So that is where I am, suffice it to say I don’t have a spare $200,000 sitting around to pay these bills off and since our income started dropping two years ago, the picture is a tad bleak at times. Right now we are planning to take Dave Ramsey’s Financial Peace class, though having read his book, I am not sure we will be able to implement all his ideas exactly to move us along but I do think its a step in the right direction.

However thanks to the fact I am lowly non-profit servant, it looks like the US Dept of Education has some options aside from being in constant deferment where I might actually be able to get my loans paid off sooner rather than later…10 years versus the current 30 year plan I am on when I am not in deferment.

As for the IRS, they too have been willing to work with us since we have worked hard to not run up more debt and since they know all about us financially they realize we have no hidden funds. The IRS actually offers settlement programs and we are exploring those options since interest rates that accrue daily don’t get them any closer to getting the money from me.

As for the remaining debts, well that $20,000 is the only amount that could be legally discharged in bankruptcy but as we get serious with our not spending plans we are hoping this is where Dave Ramsey’s advice might help us as far as starting a debt snowball.

So there it is…I have laid my financial soul bare for all the world to see. I admit knowing there are friends and associates that read my blog I am a little nervous about this but truth is I need help. I need folks to know that  I struggle with money in part because for years I could not face the fact I had a shopping habit. On some level I see my situation as similar to someone dealing with a substance abuse issue though my drug of choice is consumption. In the early years of our marriage we could have easily been saving 20-30K a year and had we been doing that we could have better weathered the financial storms that really started stirring when we moved to Maine 7 years ago and became a hurricane 2 years ago. Instead I assumed we would make more and more money and in the first 5 years of marriage amassed a lovely collection of designer clothes and other useless trinkets. At one point I was like Sarah Jessica Parker’s character from Sex and the City…broke as hell but looked great. I mortgaged our financial future to have weekly hair appointments at upscale hair salons back in Chicago.

I have come a long way, and I am proud of it but I know I have a lot more work to do, to realize I don’t have to spend money. That the temporary fix I get from that $4 coffee is just that temporary, instead saving that money to pay off creditors is a much better idea.

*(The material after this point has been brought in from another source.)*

HISS gives a silicon dangling bond with three oxygen back bonds near the interface between SiO$_2$ and the polar surfaces of 4H-SiC (4.6 Å into the amorphous SiO2 from interface 1, the Si face, (0001), of 4H-SiC against SiO2, total charge 0, reaction: Si-H + HCl → Si-Cl + H2) (remark: one path at one site in one model; an end point may not be fully relaxed; the products have a lower arrangement; not checked against measurements) a final-state energy E$_{FS}$ measured from the neutral passivated site and gas-phase HCl at infinite separation of -0.31 eV.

Now with the holidays coming up, clearly the potential to get in a jam is there but we are looking at ways to have a frugal holiday, most likely by using layaway at area stores to buy for the kiddos. The upside of not having much extended family is that we only buy for our kids and send cards to everyone else. We are also planning on visiting family and friends soon. I realize many would consider this a splurge but its important to me that my daughter know our family and since folks are willing to put us up, we can find ways to travel on the cheap.

So now that I bared my financial soul, while I have no plans to become a financial/frugality blog, I will be writing more about my struggle to manage my money. I have written a budget for Oct that looks great, things would get paid, we would be working towards our financial goals and it’s not complete deprivation…I can still have an occasional mocha at the evil empire. The thing is I have to stick with it and that’s where I am going to need some help. Its sorta the baby steps to a no-spend lifestyle.

So if you have any ideas or thoughts or want to share your own struggles with money and how you overcame it, I would love to hear from you.